■ What to work on ■
Restate all of the data exactly.

■ Raw data ■
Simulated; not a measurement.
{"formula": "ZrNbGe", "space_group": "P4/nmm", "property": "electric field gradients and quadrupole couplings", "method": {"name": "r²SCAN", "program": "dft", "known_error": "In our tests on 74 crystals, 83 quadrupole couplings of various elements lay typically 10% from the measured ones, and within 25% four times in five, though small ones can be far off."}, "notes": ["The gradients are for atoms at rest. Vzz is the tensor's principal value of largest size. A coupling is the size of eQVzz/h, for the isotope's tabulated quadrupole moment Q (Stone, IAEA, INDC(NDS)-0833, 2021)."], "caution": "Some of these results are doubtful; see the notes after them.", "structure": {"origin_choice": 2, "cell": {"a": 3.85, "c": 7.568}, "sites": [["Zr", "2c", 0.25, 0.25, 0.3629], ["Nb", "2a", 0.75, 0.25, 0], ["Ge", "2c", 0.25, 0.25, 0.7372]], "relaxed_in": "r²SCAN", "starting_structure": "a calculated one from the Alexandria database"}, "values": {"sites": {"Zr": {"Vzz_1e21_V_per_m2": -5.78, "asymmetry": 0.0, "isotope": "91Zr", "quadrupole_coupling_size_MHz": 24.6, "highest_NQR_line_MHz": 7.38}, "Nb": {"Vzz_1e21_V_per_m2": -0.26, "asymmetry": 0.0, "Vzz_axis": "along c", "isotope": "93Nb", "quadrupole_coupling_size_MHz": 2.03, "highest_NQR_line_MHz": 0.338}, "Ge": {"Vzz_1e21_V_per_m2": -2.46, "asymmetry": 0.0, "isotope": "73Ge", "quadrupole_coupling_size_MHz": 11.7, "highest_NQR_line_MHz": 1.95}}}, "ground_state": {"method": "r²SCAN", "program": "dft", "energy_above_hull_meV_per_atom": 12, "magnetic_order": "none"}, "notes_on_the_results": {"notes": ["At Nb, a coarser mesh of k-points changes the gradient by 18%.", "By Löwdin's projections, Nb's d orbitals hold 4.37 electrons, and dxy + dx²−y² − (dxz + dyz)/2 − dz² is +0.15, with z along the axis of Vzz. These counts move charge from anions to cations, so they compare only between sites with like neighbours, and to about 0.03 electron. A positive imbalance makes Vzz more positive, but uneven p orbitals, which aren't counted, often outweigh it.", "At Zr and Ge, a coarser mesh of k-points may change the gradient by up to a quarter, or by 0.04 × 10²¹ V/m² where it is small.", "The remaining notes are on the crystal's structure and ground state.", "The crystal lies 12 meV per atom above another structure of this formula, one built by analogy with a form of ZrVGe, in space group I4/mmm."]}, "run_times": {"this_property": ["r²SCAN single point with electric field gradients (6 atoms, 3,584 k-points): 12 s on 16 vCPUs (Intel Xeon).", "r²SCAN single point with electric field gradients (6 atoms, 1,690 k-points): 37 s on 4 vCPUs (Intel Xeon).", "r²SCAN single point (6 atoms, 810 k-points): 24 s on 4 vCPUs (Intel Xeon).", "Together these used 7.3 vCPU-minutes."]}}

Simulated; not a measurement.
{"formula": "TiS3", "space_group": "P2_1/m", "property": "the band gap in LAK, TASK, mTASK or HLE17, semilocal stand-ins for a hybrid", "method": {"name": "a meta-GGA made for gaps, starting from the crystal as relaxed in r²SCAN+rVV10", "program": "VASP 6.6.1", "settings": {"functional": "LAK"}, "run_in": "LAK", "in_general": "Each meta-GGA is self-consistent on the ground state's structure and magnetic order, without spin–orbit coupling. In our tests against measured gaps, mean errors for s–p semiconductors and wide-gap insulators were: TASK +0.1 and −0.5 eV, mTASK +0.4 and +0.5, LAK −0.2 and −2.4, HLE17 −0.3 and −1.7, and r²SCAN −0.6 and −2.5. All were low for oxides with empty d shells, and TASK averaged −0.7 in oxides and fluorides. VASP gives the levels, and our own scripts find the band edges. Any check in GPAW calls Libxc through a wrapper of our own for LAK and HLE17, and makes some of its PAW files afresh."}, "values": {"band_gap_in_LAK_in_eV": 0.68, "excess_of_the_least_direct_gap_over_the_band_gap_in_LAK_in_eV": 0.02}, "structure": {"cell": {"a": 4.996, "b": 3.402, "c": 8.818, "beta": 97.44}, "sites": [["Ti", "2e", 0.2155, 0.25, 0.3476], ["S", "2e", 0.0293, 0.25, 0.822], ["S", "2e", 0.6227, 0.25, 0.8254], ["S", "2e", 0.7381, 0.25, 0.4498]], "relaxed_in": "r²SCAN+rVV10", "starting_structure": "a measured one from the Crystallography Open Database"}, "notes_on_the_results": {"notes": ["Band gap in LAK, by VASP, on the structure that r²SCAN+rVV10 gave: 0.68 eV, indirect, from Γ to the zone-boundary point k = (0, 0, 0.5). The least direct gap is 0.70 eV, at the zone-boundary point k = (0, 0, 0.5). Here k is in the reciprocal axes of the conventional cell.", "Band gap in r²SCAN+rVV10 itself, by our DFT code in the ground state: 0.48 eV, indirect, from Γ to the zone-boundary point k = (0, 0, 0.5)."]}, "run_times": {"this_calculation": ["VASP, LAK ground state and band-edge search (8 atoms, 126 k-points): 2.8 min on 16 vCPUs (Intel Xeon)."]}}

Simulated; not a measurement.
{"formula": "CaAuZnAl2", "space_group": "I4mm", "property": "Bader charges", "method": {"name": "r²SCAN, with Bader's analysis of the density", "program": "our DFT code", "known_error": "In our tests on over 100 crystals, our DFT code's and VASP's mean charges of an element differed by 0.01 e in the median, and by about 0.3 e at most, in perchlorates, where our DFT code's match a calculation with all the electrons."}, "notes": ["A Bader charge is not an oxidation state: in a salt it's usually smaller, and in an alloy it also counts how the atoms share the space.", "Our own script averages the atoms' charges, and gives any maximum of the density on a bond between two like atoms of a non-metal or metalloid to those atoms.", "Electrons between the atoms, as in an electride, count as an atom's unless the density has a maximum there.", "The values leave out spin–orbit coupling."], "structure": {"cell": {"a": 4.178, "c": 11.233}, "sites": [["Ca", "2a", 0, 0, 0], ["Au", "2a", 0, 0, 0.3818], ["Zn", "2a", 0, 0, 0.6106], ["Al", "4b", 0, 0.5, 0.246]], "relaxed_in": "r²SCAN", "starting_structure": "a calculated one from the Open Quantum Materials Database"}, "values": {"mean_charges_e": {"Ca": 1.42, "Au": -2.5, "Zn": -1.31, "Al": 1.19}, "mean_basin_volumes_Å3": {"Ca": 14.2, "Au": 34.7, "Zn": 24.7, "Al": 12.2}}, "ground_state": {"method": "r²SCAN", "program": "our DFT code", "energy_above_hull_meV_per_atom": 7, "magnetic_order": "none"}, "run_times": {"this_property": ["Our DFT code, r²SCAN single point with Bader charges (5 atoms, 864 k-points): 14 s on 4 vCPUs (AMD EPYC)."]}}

■ Solved exercise ■
Simulated; not a measurement.
{"formula": "ZrNbGe", "space_group": "P4/nmm", "property": "electric field gradients and quadrupole couplings", "method": {"name": "r²SCAN", "program": "dft", "known_error": "In our tests on 74 crystals, 83 quadrupole couplings of various elements lay typically 10% from the measured ones, and within 25% four times in five, though small ones can be far off."}, "notes": ["The gradients are for atoms at rest. Vzz is the tensor's principal value of largest size. A coupling is the size of eQVzz/h, for the isotope's tabulated quadrupole moment Q (Stone, IAEA, INDC(NDS)-0833, 2021)."], "caution": "Some of these results are doubtful; see the notes after them.", "structure": {"origin_choice": 2, "cell": {"a": 3.85, "c": 7.568}, "sites": [["Zr", "2c", 0.25, 0.25, 0.3629], ["Nb", "2a", 0.75, 0.25, 0], ["Ge", "2c", 0.25, 0.25, 0.7372]], "relaxed_in": "r²SCAN", "starting_structure": "a calculated one from the Alexandria database"}, "values": {"sites": {"Zr": {"Vzz_1e21_V_per_m2": -5.78, "asymmetry": 0.0, "isotope": "91Zr", "quadrupole_coupling_size_MHz": 24.6, "highest_NQR_line_MHz": 7.38}, "Nb": {"Vzz_1e21_V_per_m2": -0.26, "asymmetry": 0.0, "Vzz_axis": "along c", "isotope": "93Nb", "quadrupole_coupling_size_MHz": 2.03, "highest_NQR_line_MHz": 0.338}, "Ge": {"Vzz_1e21_V_per_m2": -2.46, "asymmetry": 0.0, "isotope": "73Ge", "quadrupole_coupling_size_MHz": 11.7, "highest_NQR_line_MHz": 1.95}}}, "ground_state": {"method": "r²SCAN", "program": "dft", "energy_above_hull_meV_per_atom": 12, "magnetic_order": "none"}, "notes_on_the_results": {"notes": ["At Nb, a coarser mesh of k-points changes the gradient by 18%.", "By Löwdin's projections, Nb's d orbitals hold 4.37 electrons, and dxy + dx²−y² − (dxz + dyz)/2 − dz² is +0.15, with z along the axis of Vzz. These counts move charge from anions to cations, so they compare only between sites with like neighbours, and to about 0.03 electron. A positive imbalance makes Vzz more positive, but uneven p orbitals, which aren't counted, often outweigh it.", "At Zr and Ge, a coarser mesh of k-points may change the gradient by up to a quarter, or by 0.04 × 10²¹ V/m² where it is small.", "The remaining notes are on the crystal's structure and ground state.", "The crystal lies 12 meV per atom above another structure of this formula, one built by analogy with a form of ZrVGe, in space group I4/mmm."]}, "run_times": {"this_property": ["r²SCAN single point with electric field gradients (6 atoms, 3,584 k-points): 12 s on 16 vCPUs (Intel Xeon).", "r²SCAN single point with electric field gradients (6 atoms, 1,690 k-points): 37 s on 4 vCPUs (Intel Xeon).", "r²SCAN single point (6 atoms, 810 k-points): 24 s on 4 vCPUs (Intel Xeon).", "Together these used 7.3 vCPU-minutes."]}}

Simulated; not a measurement.
{"formula": "TiS3", "space_group": "P2_1/m", "property": "the band gap in LAK, TASK, mTASK or HLE17, semilocal stand-ins for a hybrid", "method": {"name": "a meta-GGA made for gaps, starting from the crystal as relaxed in r²SCAN+rVV10", "program": "VASP 6.6.1", "settings": {"functional": "LAK"}, "run_in": "LAK", "in_general": "Each meta-GGA is self-consistent on the ground state's structure and magnetic order, without spin–orbit coupling. In our tests against measured gaps, mean errors for s–p semiconductors and wide-gap insulators were: TASK +0.1 and −0.5 eV, mTASK +0.4 and +0.5, LAK −0.2 and −2.4, HLE17 −0.3 and −1.7, and r²SCAN −0.6 and −2.5. All were low for oxides with empty d shells, and TASK averaged −0.7 in oxides and fluorides. VASP gives the levels, and our own scripts find the band edges. Any check in GPAW calls Libxc through a wrapper of our own for LAK and HLE17, and makes some of its PAW files afresh."}, "values": {"band_gap_in_LAK_in_eV": 0.68, "excess_of_the_least_direct_gap_over_the_band_gap_in_LAK_in_eV": 0.02}, "structure": {"cell": {"a": 4.996, "b": 3.402, "c": 8.818, "beta": 97.44}, "sites": [["Ti", "2e", 0.2155, 0.25, 0.3476], ["S", "2e", 0.0293, 0.25, 0.822], ["S", "2e", 0.6227, 0.25, 0.8254], ["S", "2e", 0.7381, 0.25, 0.4498]], "relaxed_in": "r²SCAN+rVV10", "starting_structure": "a measured one from the Crystallography Open Database"}, "notes_on_the_results": {"notes": ["Band gap in LAK, by VASP, on the structure that r²SCAN+rVV10 gave: 0.68 eV, indirect, from Γ to the zone-boundary point k = (0, 0, 0.5). The least direct gap is 0.70 eV, at the zone-boundary point k = (0, 0, 0.5). Here k is in the reciprocal axes of the conventional cell.", "Band gap in r²SCAN+rVV10 itself, by our DFT code in the ground state: 0.48 eV, indirect, from Γ to the zone-boundary point k = (0, 0, 0.5)."]}, "run_times": {"this_calculation": ["VASP, LAK ground state and band-edge search (8 atoms, 126 k-points): 2.8 min on 16 vCPUs (Intel Xeon)."]}}

Simulated; not a measurement.
{"formula": "CaAuZnAl2", "space_group": "I4mm", "property": "Bader charges", "method": {"name": "r²SCAN, with Bader's analysis of the density", "program": "our DFT code", "known_error": "In our tests on over 100 crystals, our DFT code's and VASP's mean charges of an element differed by 0.01 e in the median, and by about 0.3 e at most, in perchlorates, where our DFT code's match a calculation with all the electrons."}, "notes": ["A Bader charge is not an oxidation state: in a salt it's usually smaller, and in an alloy it also counts how the atoms share the space.", "Our own script averages the atoms' charges, and gives any maximum of the density on a bond between two like atoms of a non-metal or metalloid to those atoms.", "Electrons between the atoms, as in an electride, count as an atom's unless the density has a maximum there.", "The values leave out spin–orbit coupling."], "structure": {"cell": {"a": 4.178, "c": 11.233}, "sites": [["Ca", "2a", 0, 0, 0], ["Au", "2a", 0, 0, 0.3818], ["Zn", "2a", 0, 0, 0.6106], ["Al", "4b", 0, 0.5, 0.246]], "relaxed_in": "r²SCAN", "starting_structure": "a calculated one from the Open Quantum Materials Database"}, "values": {"mean_charges_e": {"Ca": 1.42, "Au": -2.5, "Zn": -1.31, "Al": 1.19}, "mean_basin_volumes_Å3": {"Ca": 14.2, "Au": 34.7, "Zn": 24.7, "Al": 12.2}}, "ground_state": {"method": "r²SCAN", "program": "our DFT code", "energy_above_hull_meV_per_atom": 7, "magnetic_order": "none"}, "run_times": {"this_property": ["Our DFT code, r²SCAN single point with Bader charges (5 atoms, 864 k-points): 14 s on 4 vCPUs (AMD EPYC)."]}}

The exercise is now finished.